◆ **Things to do**
1. What value does the floor integral text below give for f(1)?
2. In one to three sentences, explain why the "much shorter solution" in the floor integral text can reduce the integrand to 3 times [x].

Integrate on Floors

$\int _{ -1 }^{ 1 }{ \left\lfloor x+\left\lfloor x+\left\lfloor x \right\rfloor \right\rfloor \right\rfloor dx }$

$=\int _{ -1 }^{ 0}{ \left\lfloor x+\left\lfloor x+\left\lfloor x \right\rfloor \right\rfloor \right\rfloor dx }+\int _{ 0}^{ 1 }{ \left\lfloor x+\left\lfloor x+\left\lfloor x \right\rfloor \right\rfloor \right\rfloor dx }$

$=\int _{ -1 }^{ 0 }{ \left\lfloor x+\left\lfloor x-1 \right\rfloor \right\rfloor dx }+\int _{ 0 }^{ 1 }{ \left\lfloor x+\left\lfloor x+0 \right\rfloor \right\rfloor dx }$

$=\int _{ -1 }^{ 0 }{ \left\lfloor x+(-2) \right\rfloor dx }+\int _{ 0 }^{ 1 }{ \left\lfloor x+0\right\rfloor dx }$

$=-3$

Let's analyze the function $f(x)=\left\lfloor x+\left\lfloor x+\left\lfloor x\right\rfloor \right\rfloor\right\rfloor$ .

For $-1\le x<0$ we have $\lfloor x\rfloor = -1$ Also since $-2\le x-1 <-1$ and $-3\le x-2<-2$ we have $\lfloor x-1\rfloor =-2$ and $\lfloor x-2\rfloor = -3$ . So in that range $f(x)=\left\lfloor x+\left\lfloor x-1\right\rfloor\right\rfloor=\left\lfloor x-2\right\rfloor=-3$ .

For $0\le x<1$ we have $\lfloor x\rfloor = 0$ . So in that range $f(x)=\left\lfloor x+\left\lfloor x+0\right\rfloor\right\rfloor=\left\lfloor x\right\rfloor=0$ . And we trivially have $f(1)=3$ .

Therefore, only the interval $[-1,0)$ contributes to the area. The area is $(-3)\times 1=\boxed{-3}$ .

We can simply use the fact that [x+I] can be written as [x]+I where I is an integer. Now as [x] is itself an integer we can remove it repeatedly to final get integral of "-1 to 1" 3 times [x] to get -3. That's a much shorter solution in practice. (Where [.] represents the greatest integer function)

◆ **Source material**
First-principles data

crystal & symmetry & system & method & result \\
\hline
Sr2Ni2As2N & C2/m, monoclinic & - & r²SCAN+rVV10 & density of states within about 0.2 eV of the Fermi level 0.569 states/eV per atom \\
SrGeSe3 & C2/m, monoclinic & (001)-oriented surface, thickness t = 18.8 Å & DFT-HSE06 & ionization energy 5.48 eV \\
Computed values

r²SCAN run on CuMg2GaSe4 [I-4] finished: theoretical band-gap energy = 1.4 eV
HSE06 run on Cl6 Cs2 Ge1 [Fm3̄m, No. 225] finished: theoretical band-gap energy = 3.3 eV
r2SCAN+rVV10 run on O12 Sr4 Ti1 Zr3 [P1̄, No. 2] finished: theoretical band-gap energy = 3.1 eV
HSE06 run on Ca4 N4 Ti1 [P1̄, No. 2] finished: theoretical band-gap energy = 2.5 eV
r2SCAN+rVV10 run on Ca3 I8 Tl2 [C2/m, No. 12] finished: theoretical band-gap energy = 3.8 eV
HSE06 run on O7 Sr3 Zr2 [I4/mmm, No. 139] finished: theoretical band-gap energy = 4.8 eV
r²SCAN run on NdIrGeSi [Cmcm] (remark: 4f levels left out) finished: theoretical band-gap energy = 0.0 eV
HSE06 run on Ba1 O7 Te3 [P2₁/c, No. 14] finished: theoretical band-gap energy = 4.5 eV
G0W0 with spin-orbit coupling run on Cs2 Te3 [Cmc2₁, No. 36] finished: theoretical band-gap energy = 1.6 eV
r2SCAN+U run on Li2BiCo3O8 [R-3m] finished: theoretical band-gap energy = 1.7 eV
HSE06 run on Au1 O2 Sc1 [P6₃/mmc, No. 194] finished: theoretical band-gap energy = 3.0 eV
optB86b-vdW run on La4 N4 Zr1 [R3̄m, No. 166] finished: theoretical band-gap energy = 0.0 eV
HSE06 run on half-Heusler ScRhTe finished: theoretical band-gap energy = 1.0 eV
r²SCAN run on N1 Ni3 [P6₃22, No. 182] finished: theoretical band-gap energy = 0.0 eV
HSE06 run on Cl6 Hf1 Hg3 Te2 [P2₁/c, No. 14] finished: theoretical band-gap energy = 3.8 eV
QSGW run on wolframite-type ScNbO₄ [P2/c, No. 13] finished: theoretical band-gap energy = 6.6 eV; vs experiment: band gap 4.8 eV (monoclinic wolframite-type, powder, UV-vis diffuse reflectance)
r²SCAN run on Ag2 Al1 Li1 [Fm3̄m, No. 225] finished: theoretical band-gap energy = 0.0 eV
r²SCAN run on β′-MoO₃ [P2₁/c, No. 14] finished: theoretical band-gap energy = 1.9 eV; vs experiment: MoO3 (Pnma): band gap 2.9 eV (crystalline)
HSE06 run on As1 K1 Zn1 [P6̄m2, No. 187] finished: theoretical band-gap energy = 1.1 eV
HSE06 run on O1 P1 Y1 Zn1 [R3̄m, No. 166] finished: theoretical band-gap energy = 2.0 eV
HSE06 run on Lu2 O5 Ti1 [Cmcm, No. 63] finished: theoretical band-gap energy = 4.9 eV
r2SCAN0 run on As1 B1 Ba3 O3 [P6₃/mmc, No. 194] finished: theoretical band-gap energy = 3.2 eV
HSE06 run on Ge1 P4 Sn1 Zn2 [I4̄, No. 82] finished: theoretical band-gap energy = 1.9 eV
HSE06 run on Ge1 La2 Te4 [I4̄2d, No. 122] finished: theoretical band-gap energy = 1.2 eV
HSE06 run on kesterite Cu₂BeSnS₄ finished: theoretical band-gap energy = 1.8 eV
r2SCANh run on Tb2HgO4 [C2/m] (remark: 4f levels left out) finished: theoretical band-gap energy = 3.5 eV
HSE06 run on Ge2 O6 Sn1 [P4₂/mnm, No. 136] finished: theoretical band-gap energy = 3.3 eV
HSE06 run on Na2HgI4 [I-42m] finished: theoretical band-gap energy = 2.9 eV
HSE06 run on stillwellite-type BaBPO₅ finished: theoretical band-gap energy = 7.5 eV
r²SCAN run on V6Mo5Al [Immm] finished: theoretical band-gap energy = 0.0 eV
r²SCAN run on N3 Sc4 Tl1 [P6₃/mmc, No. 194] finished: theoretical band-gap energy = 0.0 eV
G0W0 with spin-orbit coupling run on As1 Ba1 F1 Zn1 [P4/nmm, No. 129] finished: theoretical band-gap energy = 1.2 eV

◆ **Numbered responses**
1. f(1) = 3.

2. For the greatest integer function, [x+I] can be written as [x]+I whenever I is an integer. Since [x] is itself an integer, it can be moved out of the nested brackets repeatedly, which leaves 3 times [x].